Locate, in the data below, the line that contains "α-AlPO₄ | SevenNet-0" and the line that contains "Tb₂BiO₂ (space group"; reproduce exactly those two lines and every line between them, nothing more.

◆ ◆ ◆

ordered LiTa₀.₅Nb₀.₅O₃ (space group R3̄) | GLLB-SC | effective mass of electrons 0.83 m_0
SrPbHf₂O₆ (space group P4/mmm) | DFT-PBE | C33 324.7 GPa | C44 74.53 GPa | Voigt-Reuss-Hill Poisson ratio ν_VRH 0.263 | longitudinal wave velocity of the polycrystalline aggregate 5.722 km/s | transverse wave speed cT in a polycrystalline solid 3.247 km/s | Debye characteristic temperature from elastic data 442.1 K
TiW (space group Cmmm), shear strain of +3.6% between the [010] and [100] directions | DFT-PBE | lowest optical phonon frequency at Γ (imaginary shown as negative) 144.5 cm^-1
L12 LaPb₃ | rev-vdW-DF2 | mean density of states in a window of roughly ±0.2 eV centred on EF 0.592 states/eV per atom
Re₂MoS₅Se, 2D form | DFT-PBEsol | calculated Eg 0.3 eV
Ba2N (space group R-3m) | r2SCAN+D3(BJ) (remark: doubtful) | unit cell dimension a 3.985 Å; vs measured: a = 4.029, c = 22.425 Å (293 K)
YAlTaNbO₈ (space group P2), uniaxial strain ∥ [010]: -1% | DFT-PBE | volume 12 A^3/atom
ordered PbZr₀.₅Ti₀.₅O₃ (space group Pmm2), shear strain of +2.25% between the [100] and [001] directions | DFT (LDA) (remark: doubtful) | harmonic average of the effective mass of holes over crystal directions 0.485 m_0
Ni2NBr (space group P3m1) | MS2 (remark: doubtful: it includes the strain energy of another functional's geometry) | ΔHf 0.4 eV per atom
TaVNb₂S₈, 2D form, isotropic in-plane strain of -2.4% | DFT-PBE | magnetic moment 0.1 Bohr magnetons per atom
V3Mn (space group Cmmm) | PET-OMat-S (machine-learned potential) (remark: without LO-TO splitting) | highest optical phonon frequency at Γ 267 cm^-1
AgInSeS (space group I2₁2₁2₁) | DFT-r2SCAN | calculated density 5.287 g/cm^3 | average distance from each atom to its closest neighbor 2.532 Å | unit cell dimension a 5.926 Å | b lattice parameter 6.089 Å | c 11.62 Å | average distance from the In site to its 4 nearest neighbors 2.545 Å
VTa₂NbS₈ (space group Pmmm), -3% (001) biaxial strain | DFT-PBEsol | magnetic moment 0.0 Bohr magnetons per atom
rutile MnF₂ (space group P4₂/mnm), +1.2% (001) biaxial strain | DFT-PBEsol (remark: not the ground state) | largest single-site spin moment (m_max) 4.480 μB | ΔE vs. the undeformed cell 0.892 meV per atom | average in-plane stress (tensile positive) 1.272 GPa; vs measured: unstrained MnF2 (rutile, P42/mnm): ordered moment = 5 μB (for Mn)
GdFe5Ge7 (space group Imm2) | PBE+U | largest single-site spin moment (m_max) 6.940 μB
β-Si₃N₄ | SevenNet-0+D3(BJ) (machine-learned potential) | volume 10 A^3/atom; vs measured: volume = 10.42 Å³/atom (diffraction)
Ta2O5 (space group Cmmm), -0.8% biaxial strain in the (001) plane | HSE06@PBE | calculated direct band gap 4.565 eV; vs measured: unstrained Ta2O5 (Amm2): band gap = 4.0 eV (powder, diffuse reflectance)
GaSb (space group P4/mmm) | DFT-r2SCAN | mean density of states in a window of roughly ±0.2 eV centred on EF 0.491 states/eV per atom | average electron speed at the Fermi level 10.09 10⁵ m/s
CoPt2NiAl4 (space group Amm2) | DFT-r2SCAN | mean density of states in a window of roughly ±0.2 eV centred on EF 0.410 states/eV per atom
Li2AgF6 (space group P-421m) | DFT-PBEsol | calculated density 3.670 g/cm^3 | average distance from each atom to its closest neighbor 1.922 Å | unit cell dimension a 4.880 Å | c 8.959 Å
ordered Mo₀.₇₅W₀.₂₅Se₂ (space group Pmm2) | PBE+D3(BJ) | maximum first-shell bond length around selenium 2.532 Å
α-AlPO₄ | SevenNet-0 (machine-learned potential) | volume 14 A^3/atom; vs measured: volume = 12.88 Å³/atom (298 K, diffraction)
Tb₂BiO₂ (space group I4/mmm), -1.5% (100) biaxial strain | DFT-PBE | magnetic moment 2.4 Bohr magnetons per atom
PdNi₃Sn₂Si₂ (space group Pm) | DFT-PBEsol | calculated density 7.950 g/cm^3 | average distance from each atom to its closest neighbor 2.361 Å | unit cell dimension a 5.272 Å | b lattice parameter 3.631 Å | c 6.285 Å | lattice parameter β (conventional cell) 90.31 °
PtSn₄ (space group Ccce), +0.5% (001) biaxial strain | DFT-r2SCAN | unit cell dimension a 6.496 Å | b lattice parameter 11.52 Å | c 6.439 Å | calculated density 9.232 g/cm^3 | average distance from each atom to its closest neighbor 2.808 Å | minimum first-shell coordination distance d_min of Pt 2.808 Å; vs measured: PtSn4 (orthorhombic PtSn4, Ccce): a = 6.418, b = 11.366, c = 6.384 Å (Ccce setting, diffraction refinement, on the paper's own axes)
TaNbCN (space group Pm), +3% uniaxial strain along [100] | DFT-r2SCAN | mean density of states in a window of roughly ±0.2 eV centred on EF 0.497 states/eV per atom | ΔE vs. the undeformed cell 4.378 meV per atom | uniaxial stress (tension positive) 3.712 GPa
W₂Mn₃Si (space group P6₃/mmc), ferromagnetic order | AM05 | mean density of states in a window of roughly ±0.4 eV centred on EF 1.087 states/eV per atom | spin polarisation near the Fermi level 31.67 % | largest single-site spin moment (m_max) 1.222 μB
Ti₂NbAl₅ (space group Pmm2), (100)-plane biaxial strain: -3%, cell clamped out of plane | DFT (LDA) | mean density of states in a window of roughly ±0.2 eV centred on EF 0.465 states/eV per atom
Sn₃CO₈ (space group C2) | DFT-r2SCAN (remark: without LO-TO splitting) | highest optical phonon frequency at Γ 1200 cm^-1
BiScO₃ (space group R3c) | DFT (LDA) | volume 13 A^3/atom; vs measured: BiScO3 (C2): volume = 13.73 Å³/atom (diffraction)
ordered ZnSn₀.₅Ge₀.₅N₂ (space group Pc), +1.5% strain along [001], no Poisson relaxation | DFT-PBE | calculated direct band gap 0.653 eV
TaWSSe₃ (space group P3m1), -1.2% (112̄0) biaxial strain | rVV10 | unit cell dimension a 3.369 Å | c 12.63 Å | calculated density 8.405 g/cm^3 | average distance from each atom to its closest neighbor 2.549 Å | minimum first-shell coordination distance d_min of Ta 2.598 Å | maximum first-shell bond length around tantalum 2.613 Å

◆ ◆ ◆

• _Exercise result_:
α-AlPO₄ | SevenNet-0 (machine-learned potential) | volume 14 A^3/atom; vs measured: volume = 12.88 Å³/atom (298 K, diffraction)
Tb₂BiO₂ (space group I4/mmm), -1.5% (100) biaxial strain | DFT-PBE | magnetic moment 2.4 Bohr magnetons per atom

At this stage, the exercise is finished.